Composer uses your VCS's branch and tag features to resolve the version constraints you specify in your require field to specific sets of files. When determining valid available versions, Composer looks at all of your tags and branches and translates their names into an internal list of options that it then matches against the version constraint you provided.

For more on how Composer treats tags and branches and how it resolves package version constraints, read the versions article.

Lock file

For your library you may commit the composer.lock file if you want to. This can help your team to always test against the same dependency versions. However, this lock file will not have any effect on other projects that depend on it. It only has an effect on the main project.

If you do not want to commit the lock file, and you are using git, add it to the .gitignore.

Publishing to a VCS

Once you have a VCS repository (version control system, e.g. git) containing a composer.json file, your library is already composer-installable. In this example we will publish the acme/hello-world library on GitHub under github.com/username/hello-world.

Now, to test installing the acme/hello-world package, we create a new project locally. We will call it acme/blog. This blog will depend on acme/hello-world, which in turn depends on monolog/monolog. We can accomplish this by creating a new blog directory somewhere, containing a composer.json:

{
    "name": "acme/blog",
    "require": {
        "acme/hello-world": "dev-master"
    }
}

The name is not needed in this case, since we don't want to publish the blog as a library. It is added here to clarify which composer.json is being described.

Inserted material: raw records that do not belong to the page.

Crystal & Symmetry & Case & experiment & Functional & Remark & Result \\
\hline
Ti5Mo2C3N4 & Imm2 & - & - & PET-OMAD-S (machine-learned potential) & - & shear modulus (VRH average) 155.6 GPa; modulus of elasticity (Hill average) 393.5 GPa \\
Lu$_{2}$GeSiO$_{7}$ & Pm & - & - & DFT (r2SCAN) & - & theoretical E$_{g}$^dir 4.632 eV \\
macedonite (TiPbO$_{3}$) & - & - & volume 12.62 Å³/atom (298 K, diffraction) & DFT (PBEsol) & - & volume per atom 12.6 Å^3/atom \\
Cd$_{2}$MgS$_{2}$Se & P3m1 & (11-20) biaxial strain, ε = -2.4% & - & DFT (PBEsol) & - & total energy per atom referenced to zero strain 7.780 meV per atom; mean in-plane stress σ$_{∥}$ (positive = tensile) -1.936 GPa \\
SnMg$_{2}$Cd & F-43m & - & - & PET-OMat-S (machine-learned potential) & - & volume per atom 23.8 Å^3/atom \\
MoWO$_{4}$ & Cmmm & +1.5% uniaxial deformation along [010] & - & DFT (PBE) & - & longest W–X distance (X = first-shell neighbor) 2.053 angstrom; mean transverse normal strain -0.208 % \\
Cd$_{2}$SSe & P4/mmm & - & - & DFT (PBE) & - & formation energy -0.48 eV atom⁻¹ \\
Al2TaNbO8 & Immm & - & - & MACE-MPA-0 (machine-learned potential) & - & K$_{0}$ 199 GPa \\
Cu2AlGaS4 & I-4 & -3% biaxial strain in the (001) plane & - & PBE+D3 & - & effective mass of electrons 0.18 mₑ \\
Al$_{2}$NP & R3m & - & - & PBE+D3 & - & frequency of the lowest Γ-point optical mode (negative values denote imaginary frequencies) 154.7 cm^-1 \\
WSSe & - & sheet, in-plane ε$_{xx}$ = ε$_{yy}$ = -1.5% & - & CHGNet 0.3.0 (machine-learned potential) & - & frequency of the lowest Γ-point optical mode (negative values denote imaginary frequencies) 155.8 cm^-1 \\
Sc$_{2}$Y$_{3}$BN$_{6}$ & P2/m & - & - & DFT (r2SCAN) & - & average distance from the B site to its 4 nearest neighbors 2.035 angstrom \\
Ga$_{4}$Se$_{3}$Te$_{3}$ & P2/m & at the lattice parameters of Al$_{4}$Se$_{3}$Te$_{3}$ & - & PBE+rVV10L & - & density of states within about 0.2 eV of the Fermi energy 0.366 states/eV per atom \\
AlInZn$_{2}$O$_{5}$ & P6$_{3}$/mmc & - & - & DFT (r2SCAN) & - & low-frequency dielectric constant 9.5 \\
La$_{3}$Ge$_{2}$N$_{3}$O$_{4}$ & I-4m2 & - & - & DFT (PBEsol) & - & volume per atom 12.5 Å^3/atom \\
GaInSe$_{2}$ & R3m & - & - & DFT (LDA) & doubtful: the gap is so narrow that the bands may be inverted & effective mass of electrons 0.06 mₑ \\
Pb$_{2}$Si$_{6}$CGe$_{7}$ & P3m1 & at p = 1 GPa & - & DFT (r2SCAN) & - & volume per atom 21.7 Å^3/atom \\
AuKC$_{2}$N$_{2}$ & R-3 & - & a = 7.303, c = 26.357 Å, density 3.452 g/cm³ (298 K) & DFT (PBE) & - & lattice parameter a 7.561 angstrom; lattice parameter c 26.31 angstrom; density ρ 3.306 g/cm3; mean NN distance 1.596 angstrom \\
Ta3VSe10 & Pm & at 5 GPa & - & DFT (PBEsol) & - & volume per atom 24.0 Å^3/atom \\
Pb$_{2}$GeSe$_{3}$ & P-3m1 & P-3m1 configuration, 17% heteroatomic pairs & - & MS2 & doubtful: it includes the strain energy of another functional's geometry & formation energy -0.38 eV atom⁻¹ \\
ZnPdMg$_{2}$ & P4/mmm & -1% uniaxial deformation along [110] & - & DFT (r2SCAN) & - & density of states within about 0.2 eV of the Fermi energy 0.285 states/eV per atom \\
BiNbLi$_{2}$O$_{6}$ & R3 & (0001) biaxial strain, ε = -1% & - & DFT (PBEsol) & - & total energy per atom referenced to zero strain 1.676 meV per atom; mean in-plane stress σ$_{∥}$ (positive = tensile) -1.604 GPa \\
AlRuCe$_{2}$O$_{6}$ & I4/m & - & - & DFT (PBE) & - & formation energy -2.61 eV atom⁻¹ \\
HgCd$_{2}$S$_{3}$ & I-4m2 & (001) biaxial strain, ε = -1% & - & DFT (PBEsol) & without LO-TO splitting & top zone-centre optical mode 287 cm^-1 \\
ZnCdSe$_{2}$ & P-4m2 & - & - & DFT (LDA) & - & total energy with respect to the R3m structure -12.14 meV per atom \\
TiZrS$_{4}$ & P-3m1 & (0001) biaxial strain, ε = +1.2% & - & PBE+D3(BJ) & - & volume per atom 20.3 Å^3/atom \\
2H-PbI$_{2}$ & P-3m1 & (0001) biaxial strain, ε = +3% & - & rev-vdW-DF2 & - & frequency of the lowest Γ-point optical mode (negative values denote imaginary frequencies) 54.73 cm^-1 \\
CsCl-type LiAg & Pm-3m & - & volume 15.90 Å³/atom (diffraction) & SevenNet-l3i5 (machine-learned potential) & - & volume per atom 16.2 Å^3/atom \\
Mo$_{2}$Se$_{3}$Te & - & sheet & - & rSCAN & doubtful & E$_{vac}$ − E$_{CBM}$ 4.28 eV \\
GeSc$_{2}$Te$_{4}$ & - & sheet & - & DFT (PBE) & - & mean NN distance 2.858 angstrom; z$_{max}$ − z$_{min}$ of the atomic positions 11.05 angstrom; lattice parameter a 4.102 angstrom; average distance from the Sc site to its 6 nearest neighbors 2.942 angstrom \\
SnVS$_{4}$ & P-3m1 & - & - & vdW-DF & - & frequency of the lowest Γ-point optical mode (negative values denote imaginary frequencies) -170.7 cm^-1 \\
AgTa$_{2}$ & I4/mcm & at the lattice parameters of Ta$_{2}$Ni & - & DFT (PBE) & - & mean NN distance 2.560 angstrom; average distance from the Ag site to its 10 nearest neighbors 2.622 angstrom \\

Now we need to tell the blog app where to find the hello-world dependency. We do this by adding a package repository specification to the blog's composer.json:

{
    "name": "acme/blog",
    "repositories": [
        {
            "type": "vcs",
            "url": "https://github.com/username/hello-world"
        }
    ],
    "require": {
        "acme/hello-world": "dev-master"
    }
}

For more details on how package repositories work and what other types are available, see Repositories.

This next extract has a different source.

DFT results

Calculations on Al(CH3)3 adsorbed on Al/Ni-terminated NiAl(110) precovered with 8.5 CO per nm² (0.94 nm² cell) with r2SCAN+rVV10//rev-vdW-DF2 (remark: the same calculation in rev-vdW-DF2 missed its lab check on clean surfaces; it may split as it lands) yield an adsorption energy (negative values indicate binding) of -0.43 eV. With LAK on r2SCAN geometries, we obtain for a Zn atom (bonded to 4 O; 2.70 Å from the defect) at interstitial H (charge -1; as H on metal; nearest metals Zn at 1.7 Å, Zn at 1.7 Å, Ga at 2.6 Å, Zn at 2.7 Å and Ga at 3.0 Å) in amorphous In-Ga-Zn oxide (In:Ga:Zn = 1:3:6) (remark: such values missed their lab check; a learned potential made the glass; usually not the lowest form at this charge) a C_Q(⁶⁷Zn) of 33.8 MHz. With optB88-vdW//rev-vdW-DF2, we obtain for the reaction Al(CH3)3Cl* → Al(CH3)3* + Cl* on Co(0001) (remark: the same calculation in rev-vdW-DF2 missed its lab check; a bond is so stretched that an adsorbate may be little more than its pieces; only an estimate, as no saddle converged; a reactant or product has no intact minimum) an E_TS − E_IS, with the adsorbed reactant as initial state of 0.16 eV. Calculations on the surface step CCHCHO* + O* → CCHCO* + OH* on the (111) face of iridium with RPBE//rev-vdW-DF2 yield a ΔE‡ from the separately adsorbed reactants of 1.72 eV. With HSE06 ΔSCF on r2SCAN geometries, we obtain for an In atom (neighbours O at 2.14, 2.14, 2.18, 2.23, 2.30 and 2.55 Å; nearest metal Ga at 3.12 Å) in amorphous In-Ga oxide (In:Ga = 2:1) (defect-free, quenched sample 1) (remark: not checked against measurements; a learned potential made the glass) an In 3d binding energy relative to the average for indium in the defect-free film of -0.09 eV. With DFT-LDA, we obtain for Al₀.₇₅Sc₀.₂₅N (wurtzite), Zr content 6.25% of cation sites, compensating cation vacancies 2.08% of cation sites ((0001) film, -2% epitaxial strain, one Al₃₂Sc₁₂Zr₃N₄₈ SQS supercell) (remark: not checked against measurements) a static k value perpendicular to the c-axis at fixed strain of 9.88 and a static dielectric tensor component ε_33 at fixed strain of 14.58. Calculations on an In atom (bonded to 5 O at 2.08 to 2.20 Å) in In-Ga-Zn oxide (amorphous, 4:2:3 metal atomic ratio) (quenched, defect-free, sample ID 1) with r²SCAN (remark: such values missed their lab check, which had only other elements; a learned potential made the glass) yield a ¹¹⁵In NQCC (C_Q) of 115 MHz and a η_Q of 0.61. With rev-vdW-DF2, we obtain for the surface reaction SiH₂CH₃_ads → SiHCH₃_ads + H_ads on CoSi(100), Co/Si termination (remark: this method missed its lab check) an E_TS − E_IS, with the adsorbed reactant as initial state of 0.13 eV. With r2SCAN+rVV10, we obtain for orthorhombic HfO₂ (space group Pbca, antipolar) (pinned to the (111) surface mesh of the polar phase at 0% biaxial strain, own lowest-energy film orientation) a V per cation of 32.97 Å^3 and a mean biaxial stress (tension positive) of 1.0 GPa. With harmonic transition-state theory on rev-vdW-DF2, we obtain for the reaction SiCl3CH3* → CH3* + SiCl3* on Si-terminated Mo3Si(110) (remark: this method missed its lab check on barriers; only an estimate, as no saddle converged; further bonds break past the saddle) a log10(k_f/s⁻¹) at 200 °C of -0.8, a log10(k_f/s⁻¹) at 300 °C of 1.5, a log10(k_f/s⁻¹) at 400 °C of 3.2, a log₁₀(k_−1/s⁻¹), reverse step, per site with θ = 1 for each reacting adsorbate, T = 300 °C of -5.0 and a log10 of the reactive sticking probability at 300 °C of -10.8. Calculations on an N atom (bonded to 2 C and Zr, and to Ru of the surface; one of 2 alike) of intact adsorbed Zr(NMe2)4 on Ru(0001), with a quarter layer of O in hcp hollows (2×2) (coverage 0.99 per nm²) with r2SCAN+rVV10 yield an internuclear distance of the nitrogen-carbon bond of 1.47 Å, an internuclear distance of the nitrogen-zirconium bond of 2.42 Å, a d(N–Ru_surf) of 2.24 Å and a z coordinate relative to the highest non-hydrogen atom of the slab without adsorbate of 1.1 Å. With rev-vdW-DF2//r2SCAN+rVV10, we obtain for the reaction AsH2C(CH3)3(g) → AsHC(CH3)3* + H* (dissociative adsorption) at two neighbouring atoms of a step's edge (bare Si and bare Si) on Si(001)-(2×1) with SB steps lacking rebonded edge atoms and H passivation away from the reaction site (surface supercell of 4.73 nm²) (remark: not checked against measurements) an E_ads before reaction (negative = bound) of -1.14 eV and a product energy referenced to the separated reactants of -2.50 eV.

That's all. You can now install the dependencies by running Composer's install command!

Recap: Any git/svn/hg/fossil repository containing a composer.json can be added to your project by specifying the package repository and declaring the dependency in the require field.

Publishing to packagist

Alright, so now you can publish packages. But specifying the VCS repository every time is cumbersome. You don't want to force all your users to do that.

The other thing that you may have noticed is that we did not specify a package repository for monolog/monolog. How did that work? The answer is Packagist.

Packagist is the main package repository for Composer, and it is enabled by default. Anything that is published on Packagist is available automatically through Composer. Since Monolog is on Packagist, we can depend on it without having to specify any additional repositories.

If we wanted to share hello-world with the world, we would publish it on Packagist as well.

You visit Packagist and hit the "Submit" button. This will prompt you to sign up if you haven't already, and then allows you to submit the URL to your VCS repository, at which point Packagist will start crawling it. Once it is done, your package will be available to anyone!

Light-weight distribution packages

Some useless information like the .github directory, or large examples, test data, etc. should typically not be included in distributed packages.

The .gitattributes file is a git specific file like .gitignore also living at the root directory of your library. It overrides local and global configuration (.git/config and ~/.gitconfig respectively) when present and tracked by git.

Use .gitattributes to prevent unwanted files from bloating the zip distribution packages.

// .gitattributes
/demo export-ignore
phpunit.xml.dist export-ignore
/.github/ export-ignore

Test it by inspecting the zip file generated manually:

git archive branchName --format zip -o file.zip

Note: Files would be still tracked by git just not included in the zip distribution. This only works for packages installed from dist (i.e. tagged releases) coming from GitHub, GitLab or Bitbucket.